Why 1? Request retried after timeout.
Why 2? Endpoint is not idempotent.
Why 3? No idempotency key in API contract.
Why 4? Requirement review missed retry behavior.
Why 5? No checklist for payment failure modes in refinement.
Common root cause buckets
| Bucket | Examples |
|---|---|
| Requirement gap | Missing edge case, ambiguity, wrong rule |
| Design gap | No timeout, retry, idempotency, access model |
| Code defect | Logic error, race condition, wrong validation |
| Test gap | Missing regression, wrong assumptions, flaky signal |
| Environment gap | Bad config, stale data, missing dependency |
| Process gap | No review checklist, weak ownership, release rush |
CAPA: Corrective and Preventive Actions
| Type | Purpose | Example |
|---|---|---|
| Corrective action | Fix current issue | Patch duplicate order logic |
| Preventive action | Stop recurrence | Add idempotency checklist and API test |
Strong CAPA examples
- Add regression test for the defect.
- Update requirement template with missing rule.
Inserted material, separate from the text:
Computed values

AlCl₂* → AlCl* + Cl* on the Al-terminated RuAl(100) surface by optB88-vdW//rev-vdW-DF2 (remark: the same calculation in rev-vdW-DF2 missed its lab check) -> Ea from the adsorbed reactant 0.32 eV
the reaction CH3NCH* → CH2NCH* + H* on Si-terminated NiSi2(111) by r2SCAN+rVV10//rev-vdW-DF2 (remark: the same calculation in rev-vdW-DF2 missed its lab check) -> Ea from the adsorbed reactant 1.09 eV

- Add monitoring/alert for failure signature.
- Introduce review checklist for risky domains.
- Improve rollout strategy with feature flag or canary.
Weak CAPA examples
- "Be more careful next time"
- "Retest manually"
- "Watch production closely"
RCA report template
# RCA: <incident or defect>
## Problem statement
## User impact / blast radius
## Timeline
## Immediate fix
## Root cause
## Why not detected earlier
## Corrective actions
## Preventive actions
## Owner and due dates
Closure criteria
A defect should be considered fully closed only when: 1. The direct issue is fixed. 2. The regression is covered by test or monitoring. 3. The process gap is addressed if one existed. 4. Owners and dates are assigned for CAPA items.
Mature QA is not only bug counting. It is recurrence prevention.